* [WORK REQUEST] If a line of the data below holds the string "clean", copy it.

--- RECORDS SHOWN Enclosed Below ---

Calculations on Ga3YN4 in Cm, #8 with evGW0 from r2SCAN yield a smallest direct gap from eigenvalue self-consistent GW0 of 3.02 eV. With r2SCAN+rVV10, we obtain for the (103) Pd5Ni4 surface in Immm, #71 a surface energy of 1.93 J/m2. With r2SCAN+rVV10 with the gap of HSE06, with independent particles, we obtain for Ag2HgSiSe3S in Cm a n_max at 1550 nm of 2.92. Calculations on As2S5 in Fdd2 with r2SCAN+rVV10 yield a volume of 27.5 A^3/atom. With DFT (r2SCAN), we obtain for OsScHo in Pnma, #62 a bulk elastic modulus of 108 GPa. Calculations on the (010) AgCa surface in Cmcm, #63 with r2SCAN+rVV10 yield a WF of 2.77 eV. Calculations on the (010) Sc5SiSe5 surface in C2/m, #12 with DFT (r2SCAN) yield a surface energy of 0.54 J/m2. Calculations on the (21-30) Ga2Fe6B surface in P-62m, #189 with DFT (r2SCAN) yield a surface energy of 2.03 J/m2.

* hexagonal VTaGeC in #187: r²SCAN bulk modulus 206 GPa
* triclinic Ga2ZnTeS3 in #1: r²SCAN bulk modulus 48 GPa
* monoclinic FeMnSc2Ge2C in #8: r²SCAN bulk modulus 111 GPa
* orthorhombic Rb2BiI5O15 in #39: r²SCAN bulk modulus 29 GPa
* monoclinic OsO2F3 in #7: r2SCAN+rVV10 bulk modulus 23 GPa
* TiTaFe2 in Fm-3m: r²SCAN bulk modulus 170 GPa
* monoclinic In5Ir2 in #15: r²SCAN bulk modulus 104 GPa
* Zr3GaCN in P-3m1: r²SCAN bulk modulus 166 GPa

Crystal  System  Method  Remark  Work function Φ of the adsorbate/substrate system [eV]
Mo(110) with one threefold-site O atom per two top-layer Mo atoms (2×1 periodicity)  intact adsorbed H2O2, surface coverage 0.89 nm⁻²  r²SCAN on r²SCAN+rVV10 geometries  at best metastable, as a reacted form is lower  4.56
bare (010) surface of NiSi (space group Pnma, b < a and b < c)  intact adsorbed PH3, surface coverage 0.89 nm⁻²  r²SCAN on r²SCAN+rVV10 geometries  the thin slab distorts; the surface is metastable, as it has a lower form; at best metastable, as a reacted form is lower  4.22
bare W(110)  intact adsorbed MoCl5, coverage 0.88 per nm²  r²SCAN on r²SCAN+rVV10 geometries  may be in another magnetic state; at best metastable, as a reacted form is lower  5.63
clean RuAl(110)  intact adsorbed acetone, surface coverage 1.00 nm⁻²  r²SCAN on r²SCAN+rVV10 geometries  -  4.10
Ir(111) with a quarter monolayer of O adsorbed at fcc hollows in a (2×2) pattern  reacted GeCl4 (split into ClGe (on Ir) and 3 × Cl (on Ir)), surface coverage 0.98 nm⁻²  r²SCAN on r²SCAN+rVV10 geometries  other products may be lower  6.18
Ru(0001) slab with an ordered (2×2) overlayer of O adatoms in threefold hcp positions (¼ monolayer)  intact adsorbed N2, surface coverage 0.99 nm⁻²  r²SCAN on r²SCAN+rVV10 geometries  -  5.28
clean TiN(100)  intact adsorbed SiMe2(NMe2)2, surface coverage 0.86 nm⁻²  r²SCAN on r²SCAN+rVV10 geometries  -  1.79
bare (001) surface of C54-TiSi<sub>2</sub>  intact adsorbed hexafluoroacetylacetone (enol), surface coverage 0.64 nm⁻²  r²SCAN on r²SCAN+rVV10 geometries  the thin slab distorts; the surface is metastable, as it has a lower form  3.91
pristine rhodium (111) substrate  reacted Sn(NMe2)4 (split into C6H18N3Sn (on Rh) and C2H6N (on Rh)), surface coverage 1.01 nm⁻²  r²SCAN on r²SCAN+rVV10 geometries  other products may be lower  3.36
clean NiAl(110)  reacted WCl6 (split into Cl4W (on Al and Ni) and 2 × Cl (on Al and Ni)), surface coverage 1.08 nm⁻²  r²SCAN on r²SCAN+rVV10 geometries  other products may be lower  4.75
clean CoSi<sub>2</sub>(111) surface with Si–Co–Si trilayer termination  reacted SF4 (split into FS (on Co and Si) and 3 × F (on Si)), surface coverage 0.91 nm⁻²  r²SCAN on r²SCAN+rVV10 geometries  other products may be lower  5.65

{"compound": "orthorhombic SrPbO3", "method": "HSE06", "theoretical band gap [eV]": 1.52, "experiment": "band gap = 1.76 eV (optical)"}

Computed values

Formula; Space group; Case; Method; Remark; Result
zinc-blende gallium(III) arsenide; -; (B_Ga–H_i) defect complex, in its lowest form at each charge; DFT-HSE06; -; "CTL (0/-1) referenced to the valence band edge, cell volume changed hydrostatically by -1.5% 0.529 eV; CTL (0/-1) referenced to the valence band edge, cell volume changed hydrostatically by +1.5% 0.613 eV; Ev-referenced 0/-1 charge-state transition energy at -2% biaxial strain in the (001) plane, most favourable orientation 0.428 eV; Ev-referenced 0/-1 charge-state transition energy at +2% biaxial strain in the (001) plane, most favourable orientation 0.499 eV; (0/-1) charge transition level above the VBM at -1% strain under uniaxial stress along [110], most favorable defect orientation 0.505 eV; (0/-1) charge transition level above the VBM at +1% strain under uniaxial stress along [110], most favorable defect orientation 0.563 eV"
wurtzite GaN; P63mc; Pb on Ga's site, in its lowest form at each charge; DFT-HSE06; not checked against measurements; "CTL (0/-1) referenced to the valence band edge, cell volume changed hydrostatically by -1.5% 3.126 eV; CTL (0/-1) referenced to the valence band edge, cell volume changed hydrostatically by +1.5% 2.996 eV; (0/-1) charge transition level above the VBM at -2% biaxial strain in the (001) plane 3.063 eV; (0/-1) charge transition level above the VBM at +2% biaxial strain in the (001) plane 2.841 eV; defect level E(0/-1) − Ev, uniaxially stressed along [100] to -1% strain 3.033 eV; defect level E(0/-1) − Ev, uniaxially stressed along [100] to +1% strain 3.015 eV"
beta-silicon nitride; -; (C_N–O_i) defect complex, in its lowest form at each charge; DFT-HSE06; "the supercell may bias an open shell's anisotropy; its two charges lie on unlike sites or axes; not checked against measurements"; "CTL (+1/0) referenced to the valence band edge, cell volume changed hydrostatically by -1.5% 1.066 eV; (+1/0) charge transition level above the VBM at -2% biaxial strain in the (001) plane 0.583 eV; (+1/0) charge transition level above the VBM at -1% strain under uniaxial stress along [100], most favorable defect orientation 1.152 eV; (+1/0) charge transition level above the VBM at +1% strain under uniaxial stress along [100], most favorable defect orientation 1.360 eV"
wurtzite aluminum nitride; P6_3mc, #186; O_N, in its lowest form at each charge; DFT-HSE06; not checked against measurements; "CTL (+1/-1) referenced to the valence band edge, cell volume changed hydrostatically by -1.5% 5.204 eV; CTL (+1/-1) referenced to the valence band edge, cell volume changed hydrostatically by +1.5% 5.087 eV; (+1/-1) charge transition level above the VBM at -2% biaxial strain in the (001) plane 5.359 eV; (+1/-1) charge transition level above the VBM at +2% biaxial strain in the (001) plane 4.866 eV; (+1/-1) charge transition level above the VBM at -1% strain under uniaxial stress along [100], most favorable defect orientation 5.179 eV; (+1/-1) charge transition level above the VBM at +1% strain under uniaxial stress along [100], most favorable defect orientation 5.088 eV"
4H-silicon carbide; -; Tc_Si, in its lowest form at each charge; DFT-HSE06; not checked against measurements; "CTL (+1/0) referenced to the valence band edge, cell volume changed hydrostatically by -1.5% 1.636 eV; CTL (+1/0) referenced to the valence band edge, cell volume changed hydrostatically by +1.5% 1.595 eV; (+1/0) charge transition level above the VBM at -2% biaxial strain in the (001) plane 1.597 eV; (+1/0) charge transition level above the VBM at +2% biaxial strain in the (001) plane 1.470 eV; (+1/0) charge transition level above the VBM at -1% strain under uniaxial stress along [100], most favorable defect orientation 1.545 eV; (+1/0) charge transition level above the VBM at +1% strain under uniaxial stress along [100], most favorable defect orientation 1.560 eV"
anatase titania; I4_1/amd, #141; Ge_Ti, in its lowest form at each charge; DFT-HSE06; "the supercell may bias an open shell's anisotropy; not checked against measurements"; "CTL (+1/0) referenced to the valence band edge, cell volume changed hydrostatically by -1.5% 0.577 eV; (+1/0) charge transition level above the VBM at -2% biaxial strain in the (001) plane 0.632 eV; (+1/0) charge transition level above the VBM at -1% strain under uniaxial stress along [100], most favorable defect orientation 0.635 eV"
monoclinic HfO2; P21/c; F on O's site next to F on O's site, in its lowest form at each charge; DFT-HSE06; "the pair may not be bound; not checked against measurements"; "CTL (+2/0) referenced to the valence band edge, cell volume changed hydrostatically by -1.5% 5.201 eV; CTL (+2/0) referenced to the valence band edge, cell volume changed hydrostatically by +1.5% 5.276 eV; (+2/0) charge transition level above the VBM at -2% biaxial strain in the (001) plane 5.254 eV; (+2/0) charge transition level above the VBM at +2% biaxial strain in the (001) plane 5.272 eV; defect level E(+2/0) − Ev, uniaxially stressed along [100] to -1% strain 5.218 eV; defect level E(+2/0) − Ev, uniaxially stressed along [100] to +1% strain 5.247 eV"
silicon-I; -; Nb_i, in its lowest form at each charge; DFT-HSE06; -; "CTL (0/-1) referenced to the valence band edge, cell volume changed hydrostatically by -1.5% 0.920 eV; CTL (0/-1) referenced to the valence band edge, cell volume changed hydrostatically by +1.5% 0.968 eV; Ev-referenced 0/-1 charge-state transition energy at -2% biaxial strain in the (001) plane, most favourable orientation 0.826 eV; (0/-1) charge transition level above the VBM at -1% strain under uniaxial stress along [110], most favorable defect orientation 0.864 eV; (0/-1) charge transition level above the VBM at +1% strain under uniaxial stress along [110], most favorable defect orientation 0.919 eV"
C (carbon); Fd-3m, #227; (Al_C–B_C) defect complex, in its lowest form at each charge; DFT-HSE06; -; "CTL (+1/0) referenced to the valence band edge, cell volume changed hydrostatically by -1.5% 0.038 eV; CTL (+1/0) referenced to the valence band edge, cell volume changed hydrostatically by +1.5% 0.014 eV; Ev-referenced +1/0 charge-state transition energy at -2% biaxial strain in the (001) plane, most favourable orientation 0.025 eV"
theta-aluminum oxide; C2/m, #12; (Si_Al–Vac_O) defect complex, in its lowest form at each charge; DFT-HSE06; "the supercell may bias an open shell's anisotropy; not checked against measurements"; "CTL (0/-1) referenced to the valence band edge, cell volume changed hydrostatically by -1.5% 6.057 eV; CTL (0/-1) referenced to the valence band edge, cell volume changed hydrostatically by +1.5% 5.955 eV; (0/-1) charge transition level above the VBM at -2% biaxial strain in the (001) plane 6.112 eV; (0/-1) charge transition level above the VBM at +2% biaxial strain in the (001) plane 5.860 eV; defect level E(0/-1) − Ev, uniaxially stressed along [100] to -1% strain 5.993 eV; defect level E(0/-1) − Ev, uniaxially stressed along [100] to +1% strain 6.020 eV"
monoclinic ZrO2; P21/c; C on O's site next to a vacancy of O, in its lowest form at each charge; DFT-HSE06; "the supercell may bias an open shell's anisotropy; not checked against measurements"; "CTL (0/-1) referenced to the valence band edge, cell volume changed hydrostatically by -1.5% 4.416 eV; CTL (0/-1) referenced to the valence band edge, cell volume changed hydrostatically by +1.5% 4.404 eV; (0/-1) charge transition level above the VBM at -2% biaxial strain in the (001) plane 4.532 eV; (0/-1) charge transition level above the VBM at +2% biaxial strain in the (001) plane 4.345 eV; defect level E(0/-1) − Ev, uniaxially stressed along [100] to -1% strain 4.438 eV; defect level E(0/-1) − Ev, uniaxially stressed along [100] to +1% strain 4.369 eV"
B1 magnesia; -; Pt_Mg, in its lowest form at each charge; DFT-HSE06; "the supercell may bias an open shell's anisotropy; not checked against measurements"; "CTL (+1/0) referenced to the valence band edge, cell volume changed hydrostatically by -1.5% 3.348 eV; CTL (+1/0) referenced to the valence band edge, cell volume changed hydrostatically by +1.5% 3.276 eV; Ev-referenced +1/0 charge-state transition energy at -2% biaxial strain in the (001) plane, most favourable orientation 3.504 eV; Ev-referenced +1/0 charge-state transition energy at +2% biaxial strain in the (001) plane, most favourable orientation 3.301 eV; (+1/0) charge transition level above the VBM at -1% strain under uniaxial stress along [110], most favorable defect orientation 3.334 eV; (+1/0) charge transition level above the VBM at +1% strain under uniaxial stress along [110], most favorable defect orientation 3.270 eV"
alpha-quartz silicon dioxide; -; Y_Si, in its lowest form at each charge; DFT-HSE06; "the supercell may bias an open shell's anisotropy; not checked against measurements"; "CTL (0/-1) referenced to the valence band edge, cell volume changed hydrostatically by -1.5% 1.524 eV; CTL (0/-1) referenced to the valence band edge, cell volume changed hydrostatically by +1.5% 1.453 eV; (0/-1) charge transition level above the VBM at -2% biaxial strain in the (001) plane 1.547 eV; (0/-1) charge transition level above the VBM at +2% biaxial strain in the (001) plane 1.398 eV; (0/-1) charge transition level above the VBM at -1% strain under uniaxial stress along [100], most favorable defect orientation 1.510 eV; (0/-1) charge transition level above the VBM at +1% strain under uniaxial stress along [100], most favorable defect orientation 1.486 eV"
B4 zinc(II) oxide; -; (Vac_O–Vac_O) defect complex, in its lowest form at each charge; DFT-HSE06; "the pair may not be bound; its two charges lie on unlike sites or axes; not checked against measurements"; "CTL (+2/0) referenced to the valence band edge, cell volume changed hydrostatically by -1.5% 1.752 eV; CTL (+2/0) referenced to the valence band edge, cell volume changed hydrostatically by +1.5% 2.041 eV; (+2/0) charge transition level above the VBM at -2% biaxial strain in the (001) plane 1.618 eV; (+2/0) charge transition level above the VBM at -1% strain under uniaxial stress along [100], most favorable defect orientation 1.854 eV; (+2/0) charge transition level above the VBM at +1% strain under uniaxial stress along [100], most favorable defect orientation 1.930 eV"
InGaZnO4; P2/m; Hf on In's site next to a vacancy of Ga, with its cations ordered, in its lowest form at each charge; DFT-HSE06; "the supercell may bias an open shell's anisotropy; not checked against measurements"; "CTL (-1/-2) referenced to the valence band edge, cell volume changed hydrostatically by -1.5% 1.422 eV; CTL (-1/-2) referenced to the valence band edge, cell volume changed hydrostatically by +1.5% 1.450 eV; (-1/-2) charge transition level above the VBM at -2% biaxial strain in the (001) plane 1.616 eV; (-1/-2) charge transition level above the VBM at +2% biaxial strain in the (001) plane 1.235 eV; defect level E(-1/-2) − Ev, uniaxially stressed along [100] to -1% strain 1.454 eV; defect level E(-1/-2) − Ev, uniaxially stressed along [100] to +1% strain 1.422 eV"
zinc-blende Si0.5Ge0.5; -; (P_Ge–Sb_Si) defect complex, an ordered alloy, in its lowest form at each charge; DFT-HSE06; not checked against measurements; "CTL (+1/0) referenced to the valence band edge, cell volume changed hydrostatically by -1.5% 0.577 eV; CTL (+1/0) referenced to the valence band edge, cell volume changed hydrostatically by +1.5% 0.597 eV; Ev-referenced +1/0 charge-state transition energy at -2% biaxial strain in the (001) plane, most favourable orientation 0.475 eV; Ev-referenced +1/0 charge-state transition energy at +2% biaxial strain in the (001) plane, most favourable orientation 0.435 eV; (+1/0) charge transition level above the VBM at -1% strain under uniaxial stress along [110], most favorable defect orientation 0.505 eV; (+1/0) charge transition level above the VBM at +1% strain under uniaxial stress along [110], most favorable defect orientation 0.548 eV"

--- End of Enclosed RECORDS SHOWN ---

* [RESULT FOR THIS TASK]
clean RuAl(110)  intact adsorbed acetone, surface coverage 1.00 nm⁻²  r²SCAN on r²SCAN+rVV10 geometries  -  4.10
clean TiN(100)  intact adsorbed SiMe2(NMe2)2, surface coverage 0.86 nm⁻²  r²SCAN on r²SCAN+rVV10 geometries  -  1.79
clean NiAl(110)  reacted WCl6 (split into Cl4W (on Al and Ni) and 2 × Cl (on Al and Ni)), surface coverage 1.08 nm⁻²  r²SCAN on r²SCAN+rVV10 geometries  other products may be lower  4.75
clean CoSi<sub>2</sub>(111) surface with Si–Co–Si trilayer termination  reacted SF4 (split into FS (on Co and Si) and 3 × F (on Si)), surface coverage 0.91 nm⁻²  r²SCAN on r²SCAN+rVV10 geometries  other products may be lower  5.65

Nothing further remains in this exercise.